It is a grass-roots, privately directed, not-for-profit Independence Day celebration with goals of raising money for charities, fostering patriotism and providing an excuse to have good clean inexpensive fun.

Other than that, John Gullo's Hot Rock'n 4th in Ogden has zero agendas.

"Back in the old days, this is the way it was done," says Gullo, a businessman-turned-philanthropist whose American Dream Foundation provides the nucleus for what is slowly but surely becoming an Ogden tradition. "Cities would have celebrations that were civic oriented. It was basically a whole lot of volunteers making it happen."

Hot Rock'n 4th has one paid employee and 250 volunteers.

And about that many ways to celebrate.

Gullo, a man who owes his financial success to a lengthy fling as the king of Utah's Burger King franchises, turned his attention three years ago to what he considered a significant defect in Ogden's summer: there was no organized celebration for the Fourth of July and hadn't been for about three decades.
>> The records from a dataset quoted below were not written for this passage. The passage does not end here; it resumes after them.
First-principles data

tetragonal SnPbSeTe (P4/mmm), +3% uniaxial strain along [001] by LDA => volume 29.7 Å³/atom
rock-salt LiCl (Fm-3m), +1% biaxial strain in the (001) plane by PBE+D4 (remark: without LO-TO splitting) => top optical phonon 215 cm-1; vs experimental value: LiCl (Fm-3m): highest zone-centre phonon = 201 cm⁻¹ (film, far-infrared transmission)
orthorhombic TlAlPAs (Pmn2<sub>1</sub>) by GGA-PBEsol => bulk modulus 63 GPa
cubic SrCaZr<sub>2</sub>O<sub>6</sub> (Fm-3m) by MACE-MPA-0 (machine-learned potential) => shear modulus (Hill average) 84.49 GPa, Young's modulus (Hill average) 215.4 GPa, elastic constant C11 322.2 GPa, elastic constant C12 77.72 GPa, elastic constant C44 65.73 GPa, Poisson's ratio (Hill average) 0.275
monoclinic MnFeCo<sub>2</sub>Ni<sub>4</sub> (C2/m), -2.4% uniaxial strain along [001] by PET-OMat-S (machine-learned potential) => energy relative to the unstrained cell 5.149 meV/atom, uniaxial stress, positive in tension -6.504 GPa
trigonal W<sub>4</sub>S<sub>7</sub>Se (P3m1), +2.4% biaxial strain in the (0001) plane, other dimensions held by GFN1-xTB (tight binding) => energy relative to the unstrained cell 14.17 meV/atom, mean in-plane stress, positive in tension 5.225 GPa
TlIn (P4/mmm) by PET-MAD-S 1.6 (machine-learned potential) => energy relative to the R-3m order -2.358 meV/atom
CaMg2Sb2 (P-3m1), +2.4% uniaxial strain along [1-100], other dimensions held by GGA-PBE (remark: doubtful) => mean electronic relative permittivity 10.76, long-wavelength refractive index (mean over directions) 3.280
Nb3Mo3CoAg (R3) by GGA-PBE => density of states within about 0.2 eV of the Fermi level 1.144 states/eV per atom, spin polarisation near the Fermi level 10.47 %, largest spin moment on one atom 0.966 μB
4H-Ge (P63/mmc), at 3 GPa by PBE0 => computed band gap 1.32 eV
geikielite (magnesium titanate), at 6 GPa by r²SCAN+rVV10 => computed smallest direct gap 4.166 eV; vs experimental value: MgTiO3 (R-3) at ambient pressure: band gap = 3.7 eV (298 K)
monoclinic MgBi<sub>2</sub>SnO<sub>6</sub> (Cm) by PET-MAD-S 1.6 (machine-learned potential) => volume 13.8 Å³/atom
orthorhombic AgTlTe (Pnma) by GGA-PBEsol => shear modulus (Hill average) 12.05 GPa, Young's modulus (Hill average) 33.24 GPa, Poisson's ratio (Hill average) 0.380, longitudinal speed of sound in a polycrystal 2.615 km/s, transverse speed of sound in a polycrystal 1.152 km/s
trigonal Ti<sub>3</sub>Ta<sub>5</sub>C<sub>4</sub> (P3m1), -0.5% uniaxial strain along [0001] by GGA-PBE (remark: doubtful: the average over energy may be far from the value at the Fermi level itself, and can even change the other way) => density of states within about 0.4 eV of the Fermi level 0.616 states/eV per atom
Ni3Sn2Sb2 (C2/m), -1.5% uniaxial strain along [001] by r²SCAN => density of states within about 0.2 eV of the Fermi level 0.396 states/eV per atom, energy relative to the unstrained cell 1.471 meV/atom, uniaxial stress, positive in tension -1.756 GPa
D022 TaAl3 (I4/mmm), +2% uniaxial strain along [110], other dimensions held by PET-OMat-S (machine-learned potential) => energy relative to the unstrained cell 5.229 meV/atom, uniaxial stress, positive in tension 5.146 GPa
orthorhombic scandium tantalate (Cmmm), +1.6% biaxial strain in the (001) plane by GGA-PBEsol => mean in-plane stress, positive in tension 5.401 GPa
tetragonal Cd<sub>2</sub>SSe (P4/mmm), at 6 GPa by LDA => volume 19.2 Å³/atom
monoclinic Al<sub>3</sub>P<sub>2</sub>As (Cm) by GFN1-xTB (tight binding) => shear modulus (Hill average) 34.66 GPa, Young's modulus (Hill average) 89.04 GPa, Poisson's ratio (Hill average) 0.284, Vickers hardness (empirical estimate) 5.234 GPa, longitudinal speed of sound in a polycrystal 6.397 km/s, transverse speed of sound in a polycrystal 3.511 km/s
orthorhombic NaLaHf<sub>2</sub>O<sub>6</sub> (Cmmm) by GGA-PBE => volume 13.7 Å³/atom
hexagonal EuCrAl<sub>3</sub> (P6<sub>3</sub>/mmc) by PBE+U => net moment 0.00 μB/atom
orthorhombic TiSiC<sub>2</sub> (Ima2) by PBE0 (remark: doubtful: it includes the strain energy of another functional's geometry) => energy relative to the R3m order 24.13 meV/atom
rhombohedral Mg<sub>2</sub>PCl (R3m) by RPBE => computed smallest direct gap 0.536 eV
CuScO2 (P3m1), at 4 GPa by PBEsol+U (remark: doubtful: so small a gap may close between the k-points) => computed band gap 0.09 eV; vs experimental value: CuScO2 (phase not stated) at ambient pressure: optical gap = 3.3 eV
tetragonal sodium lanthanum titanate (P4/mmm) by WC (remark: doubtful: it includes the strain energy of another functional's geometry) => energy of formation -3.22 eV/atom
tetragonal CdSnO<sub>2</sub> (P4/nmm) by PBE+D3(BJ) => hole mass (harmonic mean over directions) 0.800 m_e
rhombohedral Ga<sub>4</sub>Al<sub>3</sub>N<sub>3</sub>As<sub>4</sub> (R3m) by GGA-PBE => energy of formation -0.23 eV/atom
monoclinic Cu<sub>2</sub>InGaO<sub>4</sub> (P2/m), -3% uniaxial strain along [100], other dimensions held by PBEsol+D3(BJ) => mean electron mass 0.50 m_e
ZrTi3Si8 (Pmm2) by PBE+SOC => computed band gap 0.00 eV
tetragonal indium (I4/mmm) by r²SCAN+SOC => elastic constant C44 8.93 GPa; vs experimental value: C44 = 6.52 GPa (tetragonal, single crystal)
monoclinic FeNbSe<sub>4</sub> (Cm) by PBE+D3(BJ) => volume 19.6 Å³/atom
SnSiGe2 (Pm), +1.5% biaxial strain in the (100) plane, other dimensions held by r²SCAN => computed band gap 0.00 eV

This just didn't ring right to a person who loved Ogden and loved America. After making so much money off so many burgers, he wanted to give something back.

So he dreamed up a whopper of a celebration.

You name it, Gullo and his committee have thought of it. At today's celebration, there will be a motorcycle parade down Washington Avenue to the Golden Spike Arena, site of the celebration proper, where there will be a monster truck exhibition and rides, snowmobile grass drag races, motocross races, trial bike BMX races, a demolition derby, figure-8 mini-car races, mud bog racing, a water park, a classic car show, an American history display where you can sit in a replica of the oval office and print your own copy of the Declaration of Independence, a kiddie train, batting cages and an obstacle course, entertainment by local musicians Ryan Shupe and Melissa Jones, a headlining concert by country music star Collin Raye and, finally, for those still standing, "the largest fireworks display in Northern Utah."

There will also be plenty of food.

Tickets were $10 until this morning, when the price for procrastinators went up to $12.

Except for food and souvenirs, that includes pretty much everything, including the Collin Raye show.

"It's cheap," says John, "because we want people to come and celebrate."

In the inaugural Hot Rock'n 4th two years ago, about 6,000 people attended and $45,000 was awarded to participating charities. Last year, about 10,000 people came and $90,000 went to charities.

This year, Gullo had already sold 10,000 tickets before this morning and when all is said and done he hopes to be able to deliver to 33 participating charities an amount well into six figures.

And then he'll start working on next year.

"Nobody really loses on a deal like this," says John. "There's no funding from any municipality. This is just people giving of their time, creativity and energy."

An independent Independence Day celebration: it doesn't get any more American than that.